Sue Bird and Diana Taurasi both spent several seasons early in their careers playing basketball in Moscow, thanks to the support of Shabtai Kalmanovich. The former KGB spy entered the business world and became a billionaire.
Using his wealth, Kalmanovich sponsored basketball teams and convinced the UConn alumni to play for his squads. He treated the ladies “like royalty” and spoiled them, paying them multiple times their U.S. salaries. Taurasi admits that money “is the only reason you go” to Russia, or any other country, to play basketball.
Bird and Taurasi knew about their boss’s sketchy past
Kalmanovich tried to present the best of himself to the players. But Bird admits they knew “he wore two hats.” He was a Russian spy for 17 years, then earned his wealth by exploiting cheap labor in South Africa. Caught for sending forged checks to America, Kalmanovich eventually ended up in Israel, where authorities arrested him for espionage.
After serving five years in prison, he was released and relocated to Russia.

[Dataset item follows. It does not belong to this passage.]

27.16], [-12.67, -6.27, 44.38], [-4.9, -8.13, 44.01], [-9.55, -6.85, 43.42], [-6.71, -5.22, 43.48], [-12.02, -4.81, 43.58], [-3.8, -6.79, 43.5], [-10.1, -8.56, 43.32], [-7.74, -6.69, 43.44], [-7.62, -0.26, 43.34], [-4.97, -5.3, 43.28], [-4.16, -3.48, 42.14], [-11.79, -8.91, 41.64], [-12.54, -4.55, 41.76], [-13.36, -7.28, 41.82], [-5.84, -7.09, 40.52], [-10.86, -7.09, 40.61], [-5.97, -3.92, 40.59], [-5.74, -0.8, 40.5], [-4.13, -7.67, 40.4], [-12.15, -5.79, 40.5], [-6.57, -5.54, 39.93], [-9.19, -7.28, 39.91], [-3.29, -6.19, 39.48], [-13.92, -9.24, 39.5], [-6.7, -5.46, 38.06], [-8.98, -7.37, 38.04], [-3.4, -5.99, 37.62], [-13.68, -9.28, 37.63], [-5.95, -3.99, 37.15], [-5.68, -0.92, 37.13], [-14.31, -7.64, 37.02], [-12.01, -5.79, 37.05], [-4.2, -4.45, 37.02], [-11.95, -9.41, 37.06], [-11.54, -7.59, 35.69], [-5.68, -8.02, 35.53], [-9.53, -8.86, 35.6], [-7.69, -6.75, 35.61], [-10.43, -6.2, 34.19], [-5.27, -6.2, 34.14], [-13.25, -7.98, 34.19], [-2.63, -4.86, 34.16], [-8.69, -6.66, 34.07], [-6.37, -4.77, 34.09], [-13.82, -9.62, 33.6], [-3.54, -6.33, 33.58], [-5.35, -0.24, 33.16], [-5.65, -3.29, 33.17], [-13.82, -9.43, 31.78], [-13.58, -6.4, 31.7], [-5.38, -0.1, 31.3], [-5.32, -3.37, 31.32], [-13.06, -7.99, 30.87], [-12.81, -4.9, 30.83], [-8.49, -6.74, 30.59], [-6.24, -4.82, 30.67], [-11.33, -8.49, 30.67], [-3.57, -3.47, 30.86], [-5.56, -6.71, 29.44], [-10.34, -7.2, 29.06], [-14.07, -8.13, 29.34], [-12.12, -5.72, 29.37], [-4.41, -5.36, 27.99], [-7.05, -0.47, 27.77], [-7.14, -7.13, 27.65], [-9.44, -9.05, 28.06], [-12.99, -5.8, 27.71], [-13.23, -8.84, 27.84], [-5.06, -3.89, 27.04], [-5.24, -0.55, 27.4], [-12.21, -4.33, 26.83], [-12.27, -7.42, 27.27]], "largest_force_eV_per_A": 0.079}, "notes_on_the_results": {"known_limit": "An outer plane is only partly filled on CdP₂(010) (which keeps P of a plane of P₂). Such a face's bare levels may be far from a real surface's, and so may the line-up where the crystals hardly bond. The comparison with measurements didn't count these among its partly filled polar planes. Where a line on other endings gives only their values, their warnings weren't printed. Such an ending may have a field, charge in its bands, next to no gap or rearranged atoms, as about half of those in a test of junctions did.", "warnings": ["The slab of CaGa₄O₇ carries a field, by which its levels are put 0.17 eV lower at the interface than in its middle. The values are less sure for that.", "The interface has rearranged, moving an atom of Cd in CdP₂ by 1.6 Å. The work includes that, and another search could end elsewhere."]}, "run_times": ["structure search with the learned potential PET-MAD and D3 (228 atoms): 1,107 s on 16 vCPUs (AMD EPYC).", "r²SCAN+rVV10 potentials and edges of a bulk crystal in our DFT code, 2 runs (12 to 24 atoms): 7 to 10 s each on 16 vCPUs (AMD EPYC).", "HSE06 band edges of a bulk crystal in our DFT code (12 atoms): 13 s on 16 vCPUs (AMD EPYC).", "HSE06 band edges of a bulk crystal in our DFT code (24 atoms): 11 s on 60 vCPUs (AMD EPYC).", "r²SCAN+rVV10 relaxation of a slab in our DFT code, 7 runs (84 to 228 atoms): 90 to 1,101 s each on 16 vCPUs (AMD EPYC).", "r²SCAN+rVV10 single point of a slab in our DFT code, 7 runs (84 to 228 atoms): 37 to 239 s each on 16 vCPUs (AMD EPYC, Intel Xeon)."]}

There, Kalmanovich grew his business ventures and took over management of the Spartak Moscow team.
Details about Shabtai Kalmanovich’s murder
Kalmanovich was murdered in November 2009, at the age of 61, in a shooting that ESPN described as “gangland style.” The Mercedes he rode in stopped at an intersection in Moscow, when it was “was riddled with submachine guns and shotguns.”
Nobody was ever charged with Kalmanovich’s murder. But authorities reached the conclusion that it was a professional hit, likely over a business disagreement. Bird was rehabbing an injury in America at the time of his death. But Taurasi was in Russia and attended his funeral.
When Kalmanovich’s wife met with Taurasi, she told her that she could not guarantee the players the same high salaries that he gave them. She Taurasi and Bird the option to play elsewhere if they wanted. Taurasi stayed and played for free. Bird also returned and the duo won a final championship with the team.
Bird says that Kalmanovich viewed his players “as performers and entertainers and wanted to share [their] talents with the world.” He allowed them to have a career and make money doing it. Taurasi says “he made everything bigger than life” at a time when women’s basketball needed that.
They both praised Kalmanovich for what he did for them as people and basketball stars. They also acknowledge the other side of his life. Taurasi puts it succinctly, “We saw one side of Shabtai. We knew there was another side.”